Mark Dvorak, |
Every Step of the Way
Mark Dvorak, a Chicago singer-songwriter, reminds me of another Chicago singer-songwriter, the late Steve Goodman (1948-1984), whose memory and musical presence have not faded on the Windy City's folk scene. Dvorak even sings like him, in the same sort of conversational, open-hearted voice. Their influences are pretty much identical: folk-revival music and Billie Holiday records, mostly.

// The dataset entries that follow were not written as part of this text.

Calculated properties

Compound & Symmetry & System & Theory & Remark & Result & measured \\
\hline
SiH$_4$ on amorphous Al$_2$O$_3$ bearing 7.2 nm⁻² F & - & molecularly adsorbed at 0.90 per nm² & RPBE-D3//r2SCAN+rVV10 & not checked against measurements; one small patch, and a learned potential made the glass; the surface is metastable, as it has a lower form & adsorption energy (negative if bound) -0.39 eV & - \\
scandium trialuminide & Pm-3m, cubic & freestanding (111) thin film (t = 0.71 nm), slab of 3 atomic layers, ordered Cl adlayer (3.5 atoms/nm²) on the top surface, 300 K, transport along [1-21] & RPBE on rescaled r2SCAN geometries & not checked against measurements & width-normalized ballistic conductance at ΔE$_F$ = -0.2 eV 3.12 G₀/nm; width-normalized ballistic conductance at ΔE$_F$ = -0.1 eV 2.49 G₀/nm; width-normalized ballistic conductance at ΔE$_F$ = +0.1 eV 3.42 G₀/nm; width-normalized ballistic conductance at ΔE$_F$ = +0.2 eV 3.51 G₀/nm & - \\
gas-phase reaction Si2H6 → SiH2(SiH3) + H & - & - & PBE0-D3(BJ) & - & BDE at 298 K 353.7 kJ/mol; entropy change of the reaction at 298 K and 1 bar 133 J/(mol K) & - \\
layered hexagonal (held flat) AlN with In on 8.33% of the cation sites & - & stress-free, one quasi-random Al44In4N48 cell & r2SCAN+rVV10 & - & Q$_{Bader}$(Al), mean 2.52 e; Q$_{Bader}$(In), mean 1.66 e; Q$_{Bader}$(N), mean -2.45 e & - \\
Cl/TiN(100) with 8.4 Cl atoms nm⁻² adsorbed on the originally clean surface & - & reaction Cl(g) → Cl(surface), cell area 0.71 nm² & r2SCAN+rVV10 & not checked against measurements & mean energy of reaction for building up this coverage from zero -3.64 eV & - \\
reaction 3 RhH(PF3)4(g) + 4 SiH4(g) → Rh3Si4(s) + 12 PF3(g) + 19/2 H2(g) & - & - & RPBE//rev-vdW-DF2 & this method missed its lab check, putting depositions too far uphill & ΔE$_{el}$ for the reaction -0.19 eV; free energy of reaction, ΔG$_r$, at 200 °C and a partial pressure of 1 bar for each gas -10.68 eV; free energy of reaction, ΔG$_r$, at 300 °C and a partial pressure of 1 bar for each gas -12.64 eV; free energy of reaction, ΔG$_r$, at 400 °C and a partial pressure of 1 bar for each gas -14.59 eV & - \\
CaSn & Cmcm & r2SCAN structure, axes c < a < b & DFT-HSE06 & - & product of bulk resistivity and electron mean free path for current along a, with constant mean free path 31.3 ×10⁻¹⁶ Ω m²; b-axis ρ₀λ figure of merit in the constant-mean-free-path approximation 46.5 ×10⁻¹⁶ Ω m²; resistivity–mean free path product for transport along c, constant-λ approximation 26.1 ×10⁻¹⁶ Ω m²; ρλ product (constant mean free path, from the direction-averaged conductivity) 32.7 ×10⁻¹⁶ Ω m² & - \\
Si DB with Si_2O backbonding near the interface of HfO$_2$/SiO$_2$/Si(001) & - & 0.5 Å into the Si from interface 4, the lower (001) face of Si against SiO2, total charge 0, reaction: Si• + H2 → Si-H + H & RPBE & one path at one site in one model; the released atom ends up bonded, not free; the same calculation in HSE06 missed its lab check & E$_{IS}$ relative to neutral DB + H$_2$(g) 0.07 eV; E$_{TS}$ relative to neutral DB + H$_2$(g) 1.14 eV; reaction energy referenced to isolated reactants, with the products fully separated 1.09 eV & - \\
amorphous In-Zn oxide (In:Zn = 5:1) & - & O atom (bonded to 3 In and 1 Zn; 3.76 Å from the defect) at an O vacancy (charge +2; the missing O was bonded to 2 In and 1 Zn; nearest metals In at 1.9 Å, Zn at 2.0 Å, In at 2.2 Å, In at 3.0 Å and In at 3.2 Å) & DFT-r2SCAN & not checked against measurements; a learned potential made the glass; the structure isn't a minimum in HSE06; without the cell's charged background, about 0.2 eV higher per unit of positive charge; with the core hole its sign may differ & initial-state oxygen 1s core-electron binding energy minus its mean value in the film without defects 0.15 eV; initial-state O 1s core-level binding energy shift relative to the same atom in the defect-free structure 0.10 eV & - \\
gas-phase reaction AlMeCl2(C2H4) → AlMeCl2 + C2H4 & - & - & a collision-limit estimate on PBE0-D3(BJ) & not checked against measurements & log10 of the upper-bound first-order rate constant (s⁻¹) in the high-pressure limit at 200 °C 11.8; log10 of the upper-bound first-order rate constant (s⁻¹) in the high-pressure limit at 300 °C 12.7 & - \\
gaseous SiCl2(OMe2) & - & name: dichloro(dimethyl ether)silicon & ωB97M-V//ωB97X-D3(BJ) & not checked against measurements & vertical ionization energy 8.63 eV; adiabatic ionisation potential (AIP) 7.77 eV; EA (adiabatic, anion made up of loosely associated fragments) 0.67 eV; VDE of the anionic complex of weakly interacting fragments 1.50 eV & - \\
amorphous InGaZnO4 of low density (5.24 g/cm³) & - & O atom (bonded to 1 In and 2 Ga; 3.46 Å from the defect) at an O vacancy (charge +2; the missing O was bonded to 2 In and 2 Zn; nearest metals In at 2.0 Å, Zn at 2.2 Å, Zn at 2.3 Å, Ga at 3.4 Å and Ga at 3.8 Å) & HSE06 on r2SCAN geometries & such values missed their lab check; a learned potential made the glass; includes a lasting rearrangement of the glass & oxygen-17 quadrupolar coupling C_Q 6.32 MHz & - \\
reaction (Cp)* → cyclo[CCHCHCHCH]* + H* on Si-terminated CoSi2(111) precovered with 2.0 Co(Cp) per nm² & - & A = 1.49 nm² & optB88-vdW//rev-vdW-DF2 & the same calculation in rev-vdW-DF2 missed its lab check on clean surfaces' barriers & forward activation barrier from the adsorbed reactant 0.61 eV; reverse E$_a$ relative to isolated adsorbed products 0.71 eV & - \\
vanadium boride V$_3$B$_4$ & Immm, orthorhombic & - & r2SCAN+rVV10//rev-vdW-DF2 & not checked against measurements & heat of formation -0.9 eV atom⁻¹ & formation enthalpy -486.6 kJ/mol (298 K) \\
CH$_3$CH(CH$_3$)NC(CH$_3$)N* + O* -> CH$_3$C(CH$_3$)NC(CH$_3$)N* + OH* on Cu (111) & - & - & harmonic transition-state theory on rev-vdW-DF2 & this method missed its lab check on barriers & log10 k$_{fwd}$ (s⁻¹ per site, unit coverages) at 200 °C 4.5; log10 k$_{fwd}$ (s⁻¹ per site, unit coverages) at 300 °C 5.9; log10 k$_{fwd}$ (s⁻¹ per site, unit coverages) at 400 °C 7.0; log10 of the reverse rate coefficient in s⁻¹ per surface site at 300 °C, for unit coverages of the reacting species 2.7 & - \\
alpha-quartz silicon dioxide & - & pair made of Si-site B and interstitial H, lowest-energy configuration for each charge state & HSEsol & not checked against measurements & V$_{rel}$ (q = 0) -5.8 Å3; strain derivative of the formation energy in charge state 0 under tensile biaxial strain in the (001) plane 21 meV/%; minimum ∂E$_{form}$/∂ε over orientations, uniaxial tension along [100] with lateral relaxation, charge state 0 -11 meV/%; maximum ∂E$_{form}$/∂ε over orientations, uniaxial tension along [100] with lateral relaxation, charge state 0 38 meV/% & - \\
monoclinic ZrO2 & P21/c & interstitial C, charge +2, C1 symmetry, local vibrational mode: the 3rd highest of 3 & PBEsol at r2SCAN's lattice & its lab check passed, but had no case like this; may lie within the host's longitudinal optical band & wave number within the harmonic approximation 812 cm⁻¹ & - \\
clean Ta(110) surface & - & reaction MoOCl4 → MoCl4* + O*, lateral cell area 1.23 nm², under 10 Pa of gas & transition-state theory on r2SCAN+rVV10 & this method missed its lab check on sticking probabilities; a higher saddle may lie on the way; a lower, reacted state exists; with estimated vibrations & log10(r$_{net}$ / s⁻¹) per site at 150 °C, competing reactions neglected 4.2; log10(r$_{net}$ / s⁻¹) per site at 250 °C, competing reactions neglected 4.2; log10(r$_{net}$ / s⁻¹) per site at 350 °C, competing reactions neglected 4.1; log10(r$_{net}$ / s⁻¹) per site at 450 °C, competing reactions neglected 4.1 & - \\
an O vacancy near the interface of amorphous HfO2 on amorphous InGaZn4O7 & - & 3.1 Å into the amorphous HfO2 from interface 2, at a site bonded to 3 Hf + 1 Zn & HISS & one site in one model; shallow levels aren't counted; a nearby site is lower; a lower state of another sort isn't counted; a lower structure may be missing & most stable charge state over the full E$_F$ range of the a-InGaZn$_4$O$_7$ bandgap 2 e & - \\
Ni(CH2CHCH2) adsorbed on Ni/Si-terminated NiSi(111) precovered with 13.0 Si per nm² & - & 1.16 nm² cell & r2SCAN+rVV10//rev-vdW-DF2 & the same calculation in rev-vdW-DF2 missed its lab check on clean surfaces & E$_{form}$ (ref. Ni(s), CH$_4$(g), H$_2$(g)) 2.22 eV; weakening of adsorption relative to the clean surface (positive if weaker) 0.78 eV & - \\
amorphous HfO$_2$ with 6.7 OH/nm² & - & reaction PH3 → PH2* + H* (with the H going to the surface's O), lateral cell area 1.19 nm², under 10 Pa of gas & transition-state theory on optB88-vdW//r2SCAN+rVV10 & r2SCAN+rVV10 missed its lab check on sticking probabilities; one patch of a glass that a learned potential made; other bonds change too & Arrhenius activation energy of the reaction from the adsorbed state at 250 °C 0.89 eV; base-10 logarithm of the unimolecular rate constant from the adsorbed state in s⁻¹ at 250 °C 3.0; log10 of the backward rate constant (s⁻¹) at 250 °C 11.6; log10 of the one-way (forward) rate per site in s⁻¹ at 250 °C, with no reverse reaction -2.6 & - \\
trisilicon tetranitride & - & N knock-on, β-Si$_3$N$_4$ structure, PKA off the threefold axes with 3 Si neighbors, 182-atom supercell, 0 K, recoil direction ~3° from [-1010] and 55° from the direction to a bonded neighbor, impact parameter 0.5 Å with the N atom 4.1 Å ahead, single trajectory, PKA energy 17.2 eV & PBEsol on r2SCAN geometries & not checked against measurements & trajectory maximum of E$_{pot}$ − E$_{pot}$(perfect crystal) 13.56 eV & - \\
gallium(III) antimonide & F-43m, cubic & γ-line for a rigid shift of 1/2[1-10] on the (111) plane, shuffle-type slip, interplanar direction compressed by 3%, energy counted with the work against the fixed normal stress & HSE06 on r2SCAN geometries & not checked against measurements; the cell has little or no gap & unstable stacking-fault energy, relaxed only along the normal 1103 mJ/m² & - \\
CsCl-type nickel monoaluminide & - & Al-site S & DFT-PBEsol & not checked against measurements & relaxation volume ΔV$_{rel}$ 0.5 Å3; slope of the defect formation energy versus biaxial strain in the (001) plane (tensile positive) -3 meV/%; strain coefficient of the formation energy for uniaxial stress along [100], tension positive -1 meV/% & - \\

Every Step of the Way boasts no "City of New Orleans," the destined-to-be-immortal train song that Goodman wrote around 1970 and that Arlo Guthrie made an international hit a couple of years later and Willie Nelson a few years after that. On the other hand, Goodman, whom I knew slightly when I lived in Chicago before he became somewhat famous, wrote unevenly. His finest songs ("City," "Daley's Gone," "The Twentieth Century is Almost Over") were the equal of just about anybody's; the rest were largely forgettable, some barely more than passing wisecracks, others cloyingly sentimental paeans to true love. On the evidence of this recording, Dvorak's compositions (11 of the 12 cuts) are more consistently realized and crafted. Dvorak is no Bob Dylan or John Prine, but that's all right. He's a perfectly acceptable Mark Dvorak, and that's all he needs to be.
The opening cut and title piece, Dvorak notes, was written as if a Johnny Cash gospel tune, and indeed one's ear easily hears it as Cash would have done it. "Don't Let the Blues Make You Bad" is pure Billie Holiday. The third cut, however, is the one with the most jolting emotional punch. Set to a lilting folk-ballad melody, "My Rose of Jericho" is for those of us who are fathers of daughters who have grown up and moved on to find their own way in the world. If you're one of us, it'll have you fighting back the tears. It's the sort of song that reminds you why we have songs.
"My Love Grows" sounds so much like one of Goodman's love songs that I had to check the credits to ascertain it wasn't. It's not bad, but it's hard to write an interesting positive love song. I liked the understated peace anthem "Not War" better, and "One Couldn't Run, One Couldn't See" reverently celebrates the legendary blues duo of Brownie McGhee and Sonny Terry. "That Old Man," about Dvorak's grandfather, leads me to recall that Goodman wrote "My Old Man," about his father. They're both perfectly accomplished songs, on the other hand, and surely the world has room for both.
Dvorak sets all of this to easy-going acoustic arrangements, his guitar backed by Keith Baumann's mandolin and Resophonic and National Steel guitars along with Al Ehrich's stand-up bass. A modest, unflashy exercise, Every Step delivers some unexpectedly exquisite pleasures.